Reputation: 8030
In the code, a switch is used to convert letters to contiguous values. Optimizing compilers in general won't do the job as well as the simple contiguous digit condition right before the switch. How can I detect which execution character set used and/or conclude that the letters are contiguous to replace it with simple conditionals ?
static long digit_value(char c)
{
if (c >= '0' && c <= '9')
return (c-'0');
switch(c) {
case 'a':
case 'A':
return 10;
case 'b':
case 'B':
return 11;
case 'c':
case 'C':
return 12;
case 'd':
case 'D':
return 13;
case 'e':
case 'E':
return 14;
case 'f':
case 'F':
return 15;
case 'g':
case 'G':
return 16;
case 'h':
case 'H':
return 17;
case 'i':
case 'I':
return 18;
case 'j':
case 'J':
return 19;
case 'k':
case 'K':
return 20;
case 'l':
case 'L':
return 21;
case 'm':
case 'M':
return 22;
case 'n':
case 'N':
return 23;
case 'o':
case 'O':
return 24;
case 'p':
case 'P':
return 25;
case 'q':
case 'Q':
return 26;
case 'r':
case 'R':
return 27;
case 's':
case 'S':
return 28;
case 't':
case 'T':
return 29;
case 'u':
case 'U':
return 30;
case 'v':
case 'V':
return 31;
case 'w':
case 'W':
return 32;
case 'x':
case 'X':
return 33;
case 'y':
case 'Y':
return 34;
case 'z':
case 'Z':
return 35;
default:
break;
}
return -1;
}
Upvotes: 7
Views: 237
Reputation: 7490
First of all I have to say that I would choose the preprocessor solution, as the charset of the compiler would be an information I'd like to discover at compile time.
The _static_assert
would be an elegant solution, but since it has been introduced only with C11 standard, real dinosaurs are unlikely to support it.
I would perform the check with common preprocessor directives that is with a chain of #if
s each making sure that the representation of one char is contiguous to the one of the previous char.

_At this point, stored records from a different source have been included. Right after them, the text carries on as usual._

Simulation summary

DFT (LDA) gives TaMoCo4Ni2 in Amm2 ((010) biaxial strain, ε = -0.8%) a density of states N(E) averaged over approximately EF ± 0.2 eV of 0.855 states/eV per atom, a spin polarisation in the vicinity of the Fermi level of -20.25 %, a maximum atom-resolved spin moment of 0.138 μB, an E(ε) − E(0) of 2.424 meV per atom and a half-trace of the in-plane stress tensor (compression negative) of -4.251 GPa.

SevenNet-0+D3(BJ) (machine-learned potential) predicts that In2Ga6Se5S3 in P3m1 has a B0 of 31 GPa.

GW (G0W0 from PBE) predicts that 3R-molybdenum diselenide (-3% (0001) biaxial strain, out-of-plane dimension fixed) has a calculated E_gap of 1.0 eV. Measurements on MoSe2 (3-layer polytype, R3m) find an optical gap of 1.4 eV (nanostructure, 2 layers, 4 K, photoluminescence).

DFT (LDA) gives ω-tungsten diboride ((10-10) biaxial strain, ε = -2.4%) a V/N of 9 Å^3/atom. Measurements on unstrained WB2 (P63/mmc) find a volume of 8.91 Å³/atom (diffraction).

DFT-PBEsol gives rock salt lanthanum nitride a V/N of 18 Å^3/atom. Experimentally, it has a volume of 18.62 Å³/atom (diffraction).

DFT (r2SCAN) predicts that Ta4MoC5 in R-3m has a calculated E_gap of 0.0 eV.

PET-OMat-S+D3(BJ) (machine-learned potential) predicts that W3S5Se in Cm has a V/N of 18 Å^3/atom.

MACE-MPA-0 (machine-learned potential) predicts that Co2NiSi6 in P-3m1 ((11-20) biaxial strain, ε = +2.4%) has a V/N of 13 Å^3/atom.

DFT-PBE predicts that Pt2SiGe in Pmc21 (+0.5% biaxial strain in the (001) plane) has a lattice constant a of 3.708 Å, a b lattice parameter of 6.133 Å, a lattice parameter c of 5.712 Å, a mass per unit volume of 12.55 g/cm^3, an average distance from each atom to its closest neighbor of 2.450 Å and a minimum distance from Pt to its nearest neighbors of 2.402 Å.

DFT-PBE gives NbMoGe2Si2 in F222 (-1.5% axial strain in the [100] direction) a density of states N(E) averaged over approximately EF ± 0.2 eV of 0.465 states/eV per atom, an E(ε) − E(0) of 3.239 meV per atom and a tension-positive uniaxial stress of -4.539 GPa.

WC predicts that germanium ditelluride in P42/mnm has a density of states N(E) averaged over approximately EF ± 0.2 eV of 0.823 states/eV per atom.

DFT (r2SCAN) gives β-zirconium in Im-3m (P = 1 GPa) a density of states N(E) averaged over approximately EF ± 0.2 eV of 1.733 states/eV per atom and a mean magnitude of the group velocity on the Fermi surface of 4.151 10⁵ m/s.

The compiling time check has been well covered by the other answers, so I just want to suggest a simple runtime way for excluding EBCDIC charset: the assumption is a scenario in which the charset can either be EBCDIC or ASCII.
In this way, by excluding EBCDIC we can assume that the ASCII charset is used, so the characters are contiguous.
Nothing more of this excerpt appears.